With the specifics of a Green New Deal finally coming together, there’s an increasingly mainstream vision that was unthinkable just a year or so ago: The United States should have an entirely carbon neutral economy by 2030.

A carbon-free economy is a taller task than even most activists realize, and recent reports indicate that the Green New Deal may allow for some fossil fuel use to continue — perhaps along with carbon removal technology. Still, making the country carbon neutral is a huge undertaking. It would mean rapidly decarbonizing our power generation, which currently makes up about a quarter of our emissions, and phasing out oil use from cars, trucks, boats, and aircraft, which makes up almost a third. And it would mean plenty of things people usually don’t talk about, like finding alternatives to fossil fuel-based fertilizers and finding new processes for cement production. It’s a total overhaul of our entire economy on an emergency timescale. It’s exactly what science says must happen.

Assembling this vision was the easy part, though it’s still definitely an ongoing fight. For the Green New Deal to go into effect, it has to become law.

Last week, the Atlantic’s Robinson Meyer had a daunting piece that put this process in stark perspective.
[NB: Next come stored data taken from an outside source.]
Computed values

AgCd₂GaS₄ in I4̄2m, (100) slab, slab thickness = 14.4 Å
functional: r2SCAN
valence band maximum below the vacuum level: 6.52 eV

AgZn₂BO₄ in I4̄2m, (100) slab, slab thickness = 4.7 Å
functional: r2SCAN
valence band maximum below the vacuum level: 6.48 eV

Mg₂CdS₂Se in Cmc2₁, (010) slab, slab thickness = 7.1 Å
functional: r2SCAN
valence band maximum below the vacuum level: 6.47 eV

RbUAuSe3 in Cmcm, (110) surface, 4.0 Å film
functional: r2SCAN
valence band maximum below the vacuum level: 4.40 eV

NaLiBe₂As₂ in P3̄m1, (112̄0) slab, slab thickness = 7.6 Å
functional: PBEsol
valence band maximum below the vacuum level: 4.52 eV

Y₂ScIn₃Se₆ in C2/m, (010) slab, slab thickness = 12.0 Å
functional: LDA
valence band maximum below the vacuum level: 4.17 eV

Cs4KH5, (11-20) film, about 9 Å thick (on the ordered crystal's own axes)
functional: HSEsol
valence band maximum below the vacuum level: 3.56 eV

RbAgGaF₆ in C2, (100) slab, slab thickness = 11.5 Å
functional: PBEsol
valence band maximum below the vacuum level: 7.18 eV

Sc₃AuO₆ in P1̄, (100) slab, slab thickness = 12.7 Å
functional: LDA
valence band maximum below the vacuum level: 5.93 eV

In3Ga2P4Sb in R3m, (11-20) surface, 6.2 Å film
functional: r2SCAN
valence band maximum below the vacuum level: 5.34 eV

BaMgSi in Pnma, (010) slab, slab thickness = 11.9 Å
functional: PBEsol+D3
valence band maximum below the vacuum level: 2.55 eV

Rb₃AuSn₄ in Pmmn, (100) slab, slab thickness = 17.7 Å
functional: LDA
valence band maximum below the vacuum level: 2.88 eV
Computed values

Q: What does DFT-HSE06 give for C11H15N3O5 (P-1)?
A: The calculated least direct gap is 4.35 eV and the calculated band gap with spin-orbit coupling is 4.35 eV.

Task: estimate the DFT-HSE06 result for monoclinic K<sub>2</sub>U<sub>2</sub>ZrSe<sub>6</sub> (C2/m).
Answer: calculated least direct gap 0.47 eV

Q: What does DFT-HSE06 give for orthorhombic Li<sub>5</sub>BiS<sub>4</sub> (Immm)?
A: The calculated least direct gap is 2.70 eV, the calculated band gap with spin-orbit coupling is 1.88 eV and the calculated least direct gap with spin-orbit coupling is 2.19 eV.

Q: What does r2SCAN+rVV10 give for Ba2SiS4 (Ama2)?
A: The calculated least direct gap is 3.61 eV.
Simulation summary

InAsF6 [R-3], (10-11) surface by r2SCAN+rVV10 (remark: perhaps lowered by a distortion) → specific surface energy 0.69 J/m2
GaSiS3 [P-31m], (0001) surface plane by r2SCAN+rVV10 → specific surface energy 0.14 J/m2
WNi2 [Immm], (110) surface plane, spin-unpolarized by r2SCAN → specific surface energy 2.63 J/m2
AgCu2SbTe4 [I-42m], (101) surface plane by r2SCAN+rVV10 → specific surface energy 0.45 J/m2
K3SbS4 [I-43m], (411) surface plane by r2SCAN+rVV10 (remark: may be polar) → specific surface energy 0.50 J/m2
Zn2SiTe4 [I-4], (101) surface plane by r2SCAN (remark: may be polar) → specific surface energy 0.44 J/m2
FeCo6Al5 [Cmmm], (110) surface plane by r2SCAN → specific surface energy 2.61 J/m2
Sr2AuN [Cmcm], (010) surface plane by r2SCAN → specific surface energy 0.53 J/m2
LiCaP [Pnma], (111) surface plane by r2SCAN+U → specific surface energy 0.94 J/m2
Zr4Ta2C5 [C2/m], (10-1) surface plane by r2SCAN → specific surface energy 1.99 J/m2
HfFeAl [Cmcm], (011) surface by r2SCAN → specific surface energy 2.31 J/m2
Sc4N3 [R-3m], (0001) surface plane by r2SCAN → specific surface energy 1.69 J/m2
BaRhCd [C2/m], (201) surface by r2SCAN → specific surface energy 0.58 J/m2
Cr2Mn3Ga [P4/mmm], (001) surface plane by r2SCAN → specific surface energy 1.43 J/m2
L12 ScGa3, (211) surface plane by r2SCAN → specific surface energy 1.05 J/m2
BaPbHf2O6 [R3], (02-21) surface by r2SCAN → specific surface energy 1.26 J/m2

To get a Green New Deal, Meyer said, Democrats must win the White House and the Senate, retain the House, change the rules of the Senate to allow bold legislation to pass with a simple majority, and maybe even add a few more states (like D.C. or Puerto Rico) to the union to account for moderate Democrats who won’t be swayed.

After all that, Meyer still gives reason for hope: “If the past few years have shown anything, it’s that the unlikely, the aggressive, and the unprecedented can come to pass.”

Our time demands courage, and we’re now starting to understand the specifics of what we’re being asked to do.